== Requirement ==
A faithful transcription of all lines below is the expected answer.

== Dataset excerpt ==
────
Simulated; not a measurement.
{"formula": "C7H15F6N2O2P", "space_group": "P2_1", "property": "band gap", "method": {"name": "HSE06, without phonons or spin–orbit coupling, but for the values that name the coupling", "program": "dft", "known_error": "In our tests on crystals of molecules or rare-gas atoms, HSE06's gap was 2 to 4.6 eV narrower than our G₀W₀'s and 3.8 narrower than one measured band gap, though 0.3 above one edge of absorption."}, "notes": ["Coordinates of k are in the reciprocal axes of the conventional cell."], "caution": "The crystal's structure or ground state is in some doubt; see the notes after the results.", "structure": {"cell": {"a": 6.251, "b": 7.971, "c": 11.326, "beta": 104.77}, "sites": [["C", "2a", -0.0034, 0, 0.2119], ["C", "2a", 0.0812, 0.4185, 0.9121], ["C", "2a", 0.2743, 0.7831, 0.1156], ["C", "2a", 0.2932, 0.0614, 0.3923], ["C", "2a", 0.3295, 0.8383, 0.2461], ["C", "2a", 0.3305, 0.1391, 0.1863], ["C", "2a", 0.4728, 0.6175, 0.552], ["H", "2a", 0.0702, 0.6264, 0.7913], ["H", "2a", 0.0635, 0.4252, 0.7222], ["H", "2a", 0.1794, 0.5166, 0.5028], ["H", "2a", 0.1823, 0.1649, 0.3981], ["H", "2a", 0.3509, 0.5357, 0.9458], ["H", "2a", 0.2498, 0.953, 0.4403], ["H", "2a", 0.2506, 0.7565, 0.2996], ["H", "2a", 0.2746, 0.2629, 0.2056], ["H", "2a", 0.2664, 0.1135, 0.0893], ["H", "2a", 0.3084, 0.6493, 0.1148], ["H", "2a", 0.3716, 0.8473, 0.0618], ["H", "2a", 0.4348, 0.7314, 0.5964], ["H", "2a", 0.47, 0.6487, 0.4578], ["H", "2a", 0.49, 0.6337, 0.7872], ["H", "2a", 0.4925, 0.338, 0.7151], ["P", "2a", 0.1711, -0.0053, 0.7218], ["O", "2a", 0.0443, 0.8023, 0.0528], ["O", "2a", 0.3203, 0.4868, 0.557], ["N", "2a", 0.2723, 0.4446, 0.9816], ["N", "2a", 0.243, 0.0116, 0.2588], ["F", "2a", 0.079, 0.1348, 0.615], ["F", "2a", 0.0925, 0.8478, 0.6198], ["F", "2a", 0.0702, 0.4908, 0.2511], ["F", "2a", 0.2493, 0.1418, 0.8199], ["F", "2a", 0.2574, 0.8545, 0.8255], ["F", "2a", 0.4094, -0.0019, 0.6912]], "relaxed_in": "r²SCAN+rVV10", "starting_structure": "a measured one from the Crystallography Open Database"}, "values": {"band_gap_eV": 6.42, "gap_type": "direct", "valence_top_at": "Γ", "conduction_bottom_at": "Γ", "least_direct_gap_eV": 6.42, "band_gap_with_spin_orbit_eV": 6.42}, "ground_state": {"method": "r²SCAN+rVV10", "program": "dft", "energy_above_hull_meV_per_atom": 186, "band_gap_eV": 5.27, "magnetic_order": "none"}, "notes_on_the_results": {"notes": ["The valence bands are as high at the zone-boundary point k = (0, 0, 0.5), to within 0.01 eV.", "Spin–orbit coupling doesn't change the gap in r²SCAN on this structure, and so is taken not to change HSE06's.", "The remaining notes are on the crystal's structure and ground state.", "The crystal's relaxation moved far from the starting structure."]}, "run_times": {"this_property": ["HSE06 single point with band energies (66 atoms, 12 k-points, bands at 6 k-points): 37 s on 16 vCPUs (AMD EPYC).", "r²SCAN single point, 2 runs (66 atoms): 18 s (24 k-points) and 31 s (72 k-points) on 16 vCPUs.", "r²SCAN single point with band energies, 2 runs (66 atoms, 24 k-points): 20 s (bands at 21 k-points) and 50 s (bands at 74 k-points) on 16 vCPUs.", "r²SCAN+SOC single point with band energies (66 atoms, 24 k-points, with a search for the band edges over many further k-points): 2.2 min on 16 vCPUs (AMD EPYC).", "Together these used 77 vCPU-minutes.", "Of these, the runs added for a study of the band edges with spin–orbit coupling (methods run: r²SCAN, r²SCAN+SOC) used 67 vCPU-minutes.", "A calculation may also rest on runs that weren't added for it."]}}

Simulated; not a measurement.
{"formula": "MgTeO4", "space_group": "Cmmm", "property": "Bader charges", "method": {"name": "r²SCAN, with Bader's analysis of the density", "program": "our DFT code", "known_error": "In our tests on over 100 crystals, our DFT code's and VASP's mean charges of an element differed by 0.01 e in the median, and by about 0.3 e at most, in perchlorates, where our DFT code's match a calculation with all the electrons."}, "notes": ["Sites are numbered by element in the order of the structure's list, and are given only where an element's atoms differ by 0.05 e or more.", "A Bader charge is not an oxidation state: in a salt it's usually smaller, and in an alloy it also counts how the atoms share the space.", "Our own script averages the atoms' charges, and gives any maximum of the density on a bond between two like atoms of a non-metal or metalloid to those atoms.", "The values leave out spin–orbit coupling.", "The remaining notes are on the crystal's structure and ground state.", "The gap in r²SCAN is typically 20 to 30% too narrow, by our tests."], "structure": {"cell": {"a": 6.344, "b": 6.847, "c": 3.07}, "sites": [["Mg", "2a", 0, 0, 0], ["Te", "2c", 0.5, 0, 0.5], ["O", "4h", 0.2078, 0, 0.5], ["O", "4i", 0, 0.3139, 0]], "relaxed_in": "r²SCAN", "starting_structure": "a calculated one from the Open Quantum Materials Database"}, "values": {"mean_charges_e": {"Mg": 1.77, "Te": 3.42, "O": -1.3}, "charges_of_unlike_sites_e": {"O1": -1.34, "O2": -1.26}, "mean_basin_volumes_Å3": {"Mg": 4.6, "Te": 8.8, "O": 13.3}}, "ground_state": {"method": "r²SCAN", "program": "our DFT code", "energy_above_hull_meV_per_atom": 21, "magnetic_order": "none"}, "notes_on_the_results": {"notes": ["The remaining notes are on the crystal's structure and ground state.", "The crystal lies 21 meV per atom above another structure of this formula, one from the Materials Project in space group P2/c."]}, "run_times": {"this_property": ["Our DFT code, r²SCAN single point with Bader charges (6 atoms, 576 k-points): 7 s on 4 vCPUs (AMD EPYC)."]}}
────
== Result ==
Simulated; not a measurement.
{"formula": "C7H15F6N2O2P", "space_group": "P2_1", "property": "band gap", "method": {"name": "HSE06, without phonons or spin–orbit coupling, but for the values that name the coupling", "program": "dft", "known_error": "In our tests on crystals of molecules or rare-gas atoms, HSE06's gap was 2 to 4.6 eV narrower than our G₀W₀'s and 3.8 narrower than one measured band gap, though 0.3 above one edge of absorption."}, "notes": ["Coordinates of k are in the reciprocal axes of the conventional cell."], "caution": "The crystal's structure or ground state is in some doubt; see the notes after the results.", "structure": {"cell": {"a": 6.251, "b": 7.971, "c": 11.326, "beta": 104.77}, "sites": [["C", "2a", -0.0034, 0, 0.2119], ["C", "2a", 0.0812, 0.4185, 0.9121], ["C", "2a", 0.2743, 0.7831, 0.1156], ["C", "2a", 0.2932, 0.0614, 0.3923], ["C", "2a", 0.3295, 0.8383, 0.2461], ["C", "2a", 0.3305, 0.1391, 0.1863], ["C", "2a", 0.4728, 0.6175, 0.552], ["H", "2a", 0.0702, 0.6264, 0.7913], ["H", "2a", 0.0635, 0.4252, 0.7222], ["H", "2a", 0.1794, 0.5166, 0.5028], ["H", "2a", 0.1823, 0.1649, 0.3981], ["H", "2a", 0.3509, 0.5357, 0.9458], ["H", "2a", 0.2498, 0.953, 0.4403], ["H", "2a", 0.2506, 0.7565, 0.2996], ["H", "2a", 0.2746, 0.2629, 0.2056], ["H", "2a", 0.2664, 0.1135, 0.0893], ["H", "2a", 0.3084, 0.6493, 0.1148], ["H", "2a", 0.3716, 0.8473, 0.0618], ["H", "2a", 0.4348, 0.7314, 0.5964], ["H", "2a", 0.47, 0.6487, 0.4578], ["H", "2a", 0.49, 0.6337, 0.7872], ["H", "2a", 0.4925, 0.338, 0.7151], ["P", "2a", 0.1711, -0.0053, 0.7218], ["O", "2a", 0.0443, 0.8023, 0.0528], ["O", "2a", 0.3203, 0.4868, 0.557], ["N", "2a", 0.2723, 0.4446, 0.9816], ["N", "2a", 0.243, 0.0116, 0.2588], ["F", "2a", 0.079, 0.1348, 0.615], ["F", "2a", 0.0925, 0.8478, 0.6198], ["F", "2a", 0.0702, 0.4908, 0.2511], ["F", "2a", 0.2493, 0.1418, 0.8199], ["F", "2a", 0.2574, 0.8545, 0.8255], ["F", "2a", 0.4094, -0.0019, 0.6912]], "relaxed_in": "r²SCAN+rVV10", "starting_structure": "a measured one from the Crystallography Open Database"}, "values": {"band_gap_eV": 6.42, "gap_type": "direct", "valence_top_at": "Γ", "conduction_bottom_at": "Γ", "least_direct_gap_eV": 6.42, "band_gap_with_spin_orbit_eV": 6.42}, "ground_state": {"method": "r²SCAN+rVV10", "program": "dft", "energy_above_hull_meV_per_atom": 186, "band_gap_eV": 5.27, "magnetic_order": "none"}, "notes_on_the_results": {"notes": ["The valence bands are as high at the zone-boundary point k = (0, 0, 0.5), to within 0.01 eV.", "Spin–orbit coupling doesn't change the gap in r²SCAN on this structure, and so is taken not to change HSE06's.", "The remaining notes are on the crystal's structure and ground state.", "The crystal's relaxation moved far from the starting structure."]}, "run_times": {"this_property": ["HSE06 single point with band energies (66 atoms, 12 k-points, bands at 6 k-points): 37 s on 16 vCPUs (AMD EPYC).", "r²SCAN single point, 2 runs (66 atoms): 18 s (24 k-points) and 31 s (72 k-points) on 16 vCPUs.", "r²SCAN single point with band energies, 2 runs (66 atoms, 24 k-points): 20 s (bands at 21 k-points) and 50 s (bands at 74 k-points) on 16 vCPUs.", "r²SCAN+SOC single point with band energies (66 atoms, 24 k-points, with a search for the band edges over many further k-points): 2.2 min on 16 vCPUs (AMD EPYC).", "Together these used 77 vCPU-minutes.", "Of these, the runs added for a study of the band edges with spin–orbit coupling (methods run: r²SCAN, r²SCAN+SOC) used 67 vCPU-minutes.", "A calculation may also rest on runs that weren't added for it."]}}

Simulated; not a measurement.
{"formula": "MgTeO4", "space_group": "Cmmm", "property": "Bader charges", "method": {"name": "r²SCAN, with Bader's analysis of the density", "program": "our DFT code", "known_error": "In our tests on over 100 crystals, our DFT code's and VASP's mean charges of an element differed by 0.01 e in the median, and by about 0.3 e at most, in perchlorates, where our DFT code's match a calculation with all the electrons."}, "notes": ["Sites are numbered by element in the order of the structure's list, and are given only where an element's atoms differ by 0.05 e or more.", "A Bader charge is not an oxidation state: in a salt it's usually smaller, and in an alloy it also counts how the atoms share the space.", "Our own script averages the atoms' charges, and gives any maximum of the density on a bond between two like atoms of a non-metal or metalloid to those atoms.", "The values leave out spin–orbit coupling.", "The remaining notes are on the crystal's structure and ground state.", "The gap in r²SCAN is typically 20 to 30% too narrow, by our tests."], "structure": {"cell": {"a": 6.344, "b": 6.847, "c": 3.07}, "sites": [["Mg", "2a", 0, 0, 0], ["Te", "2c", 0.5, 0, 0.5], ["O", "4h", 0.2078, 0, 0.5], ["O", "4i", 0, 0.3139, 0]], "relaxed_in": "r²SCAN", "starting_structure": "a calculated one from the Open Quantum Materials Database"}, "values": {"mean_charges_e": {"Mg": 1.77, "Te": 3.42, "O": -1.3}, "charges_of_unlike_sites_e": {"O1": -1.34, "O2": -1.26}, "mean_basin_volumes_Å3": {"Mg": 4.6, "Te": 8.8, "O": 13.3}}, "ground_state": {"method": "r²SCAN", "program": "our DFT code", "energy_above_hull_meV_per_atom": 21, "magnetic_order": "none"}, "notes_on_the_results": {"notes": ["The remaining notes are on the crystal's structure and ground state.", "The crystal lies 21 meV per atom above another structure of this formula, one from the Materials Project in space group P2/c."]}, "run_times": {"this_property": ["Our DFT code, r²SCAN single point with Bader charges (6 atoms, 576 k-points): 7 s on 4 vCPUs (AMD EPYC)."]}}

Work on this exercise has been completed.